Your instructions - Only the first line of the listing and the lines after it, up to and including the one containing "A: The mean electron mass is 0.34 m_e.", should be retyped exactly.

Dataset -
Task: estimate the GGA-PBEsol result for ordered AlAs0.5Sb0.5 (space group R3m, no. 160).
Answer: calculated band gap 0.47 eV

Q: What does rev-vdW-DF2 give for ordered MoS0.25Se0.75Te (space group Pm, no. 6) (under uniaxial strain of -2.4% in the [010] direction)?
A: The calculated smallest direct gap is 0.886 eV.

Q: What does r²SCAN give for a sheet of ZrSn3S8 (under an in-plane biaxial strain of -2.4%)?
A: The mean electron mass is 0.34 m_e.

Task: estimate the GGA-PBE result for ordered BaZr0.5Ti0.5O3 (space group P4/mmm, no. 123) (+2% biaxial strain parallel to (110)).
Answer: calculated band gap 1.69 eV
In the lab, unstrained BaZr0.5Ti0.5O3 (alloy, Pm-3m) shows a band gap of 3.3 eV (diffuse reflectance).

Q: What does revTPSS give for GaAl2P3 (space group P3m1, no. 156)?
A: The calculated band gap is 1.51 eV.

Q: What does GGA-PBEsol give for YSc4InN6 (space group Cm)?
A: The mean electron mass is 0.24 m_e.

Q: What does DFT-LDA give for In2Te5 (space group I4/m) (+2.25% uniaxial strain along [001], other dimensions held)?
A: The energy relative to the unstrained cell is 2.937 meV/atom and the uniaxial stress, positive in tension is 1.252 GPa.

Task: estimate the GGA-PBEsol result for SrSi6N8 (space group Imm2, no. 44) (under uniaxial strain of -4.5% in the [001] direction).
Answer: energy relative to the unstrained cell 24.55 meV/atom and uniaxial stress, positive in tension -14.41 GPa

Q: What does GGA-PBE give for PbSnO3 (space group Amm2, no. 38)?
A: The lattice constant a is 4.119 Å, the lattice constant b is 5.851 Å, the lattice constant c is 5.910 Å, the density is 8.718 g/cm³, the mean distance to the nearest neighbour is 2.121 Å and the shortest distance from Pb to its first shell of neighbours is 2.408 Å.
In experiments on PbSnO3 (phase not stated), the density is 8.1 g/cm³.

Task: estimate the GGA-PBE result for Y2TaAsO8 (space group Cm, no. 8) ((100) plane strained biaxially by -3%, remaining dimensions unchanged).
Answer: mean electron mass 1.59 m_e

Q: What does GGA-PBEsol give for VTi2ZrN4 (space group P2/m, no. 10) (+1% biaxial strain parallel to (010))?
A: The lattice constant a is 5.262 Å, the lattice constant b is 3.010 Å, the lattice constant c is 5.316 Å, the density is 6.151 g/cm³, the mean distance to the nearest neighbour is 2.120 Å and the shortest distance from Ti to its first shell of neighbours is 2.086 Å.

Q: What does PET-OMAD-S+D3(BJ) (machine-learned potential) give for Sn5MgO6 (space group P4mm)?
A: The volume is 15.9 Å³/atom.

Q: What does PET-OMAD-S (machine-learned potential) give for GeSi3 (space group P-6m2) (+1.5% biaxial strain in the (11-20) plane, other dimensions held) (remark: without LO-TO splitting)?
A: The top optical phonon is 476 cm-1.
As measured, Si0.75Ge0.25 (diamond-type random alloy, Fd-3m) has a highest zone-centre phonon of 502 cm⁻¹ (film, 300 K, Raman scattering).

Q: What does PBEsol0 give for FeScO3 (space group R32, no. 155) (fixed FeGaO3 cell)?
A: The calculated smallest direct gap is 4.715 eV and the largest spin moment on one atom is 3.872 μB.
Measurements on unstrained FeScO3 (R3c) find an ordered moment of 3.71 μB (for Fe, roughly, at 5 K).

Q: What does HSE06@PBE give for GaAlO3 (space group R3, no. 146) (+1% biaxial strain parallel to (0001))?
A: The calculated smallest direct gap is 5.604 eV.
Measurements on GaAlO3 (alloy, R-3c) find a band gap of 6.45 eV (film, XPS energy-loss onset).

Q: What does revPBE give for ideal beta-cristobalite GeO2 (at p = 1.5 GPa) (remark: doubtful)?
A: The hole mass (harmonic mean over directions) is 1.789 m_e.

Q: What does r²SCAN give for RuSi2 (space group Fm-3m, no. 225) (fixed CoSi2 cell)?
A: The density of states within about 0.2 eV of the Fermi level is 0.557 states/eV per atom and the mean Fermi velocity is 6.819 10⁵ m/s.

Q: What does GFN1-xTB (tight binding) give for SnSi7C8 (space group P3m1) (-3% uniaxial strain along [11-20])?
A: The calculated smallest direct gap is 2.204 eV.

Task: estimate the PET-OMat-S (machine-learned potential) result for SiO2 (space group Fd-3m, no. 227) (under uniaxial strain of +3.6% in the [001] direction).
Answer: energy relative to the unstrained cell 6.057 meV/atom and uniaxial stress, positive in tension 3.237 GPa

Q: What does DFT-LDA give for NiSnTa2O8 (space group C2/m, no. 12) (remark: doubtful)?
A: The mean electron mass is 3.24 m_e.

Task: estimate the GGA-PBEsol result for BaLaFe2O6 (space group Fm-3m, no. 225).
Answer: net moment 0.63 μB/atom

Task: estimate the GGA-PBEsol result for ordered ZnGa0.5Al1.5O4 (space group R-3m, no. 166) (fixed Zn2InAl3O8 cell) (remark: doubtful).
Answer: hole mass (harmonic mean over directions) 0.782 m_e

Q: What does GGA-PBEsol give for AlGaMgO4 (space group R3m) (at 6 GPa)?
A: The mean electron mass is 0.32 m_e.

Task: estimate the HSE06@PBE result for Si2CN4 (space group Aea2).
Answer: calculated band gap 5.75 eV

Q: What does GGA-PBE give for ordered In2Hf0.5Zr0.5SiO7 (space group Cm, no. 8)?
A: The mean electron mass is 0.43 m_e.

Task: estimate the r2SCAN+rVV10 result for Mg3SSeTe (space group P3m1).
Answer: calculated band gap 1.93 eV

Q: What does GGA-PBEsol give for Th2Zn17 (space group R-3m, no. 166)?
A: The density is 8.806 g/cm³, the mean distance to the nearest neighbour is 2.606 Å, the lattice constant a is 8.897 Å, the lattice constant c is 13.00 Å and the mean distance from the Zn site to its first shell of neighbours is 2.690 Å.
In experiments on it, a = 9.03, c = 13.2 Å (Th2Zn17 type, hexagonal axes).

Task: estimate the GGA-PBE result for CsPt2Se3 (space group R-3m, no. 166) (-1% biaxial strain parallel to (10-10)).
Answer: calculated smallest direct gap 0.968 eV

Q: What does AM05 give for ordered Zr0.5Ti0.5Ge (space group Amm2, no. 38) (under uniaxial strain of +0.75% in the [100] direction)?
A: The density of states within about 0.2 eV of the Fermi level is 0.482 states/eV per atom.

Task: estimate the GGA-PBE result for FeBC (space group P63mc, no. 186).
Answer: net moment 0.88 μB/atom

Q: What does PET-OMat-S (machine-learned potential) give for NiW (space group Pmm2, no. 25) (-1.5% biaxial strain parallel to (001))?
A: The energy relative to the unstrained cell is 6.426 meV/atom and the mean in-plane stress, positive in tension is -5.117 GPa.

Q: What does optB88-vdW give for Li3NbS4 (space group P-43m, no. 215) (+0.75% biaxial strain parallel to (001)) (remark: doubtful)?
A: The mean electron mass is 1.90 m_e.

Task solution -
Task: estimate the GGA-PBEsol result for ordered AlAs0.5Sb0.5 (space group R3m, no. 160).
Answer: calculated band gap 0.47 eV

Q: What does rev-vdW-DF2 give for ordered MoS0.25Se0.75Te (space group Pm, no. 6) (under uniaxial strain of -2.4% in the [010] direction)?
A: The calculated smallest direct gap is 0.886 eV.

Q: What does r²SCAN give for a sheet of ZrSn3S8 (under an in-plane biaxial strain of -2.4%)?
A: The mean electron mass is 0.34 m_e.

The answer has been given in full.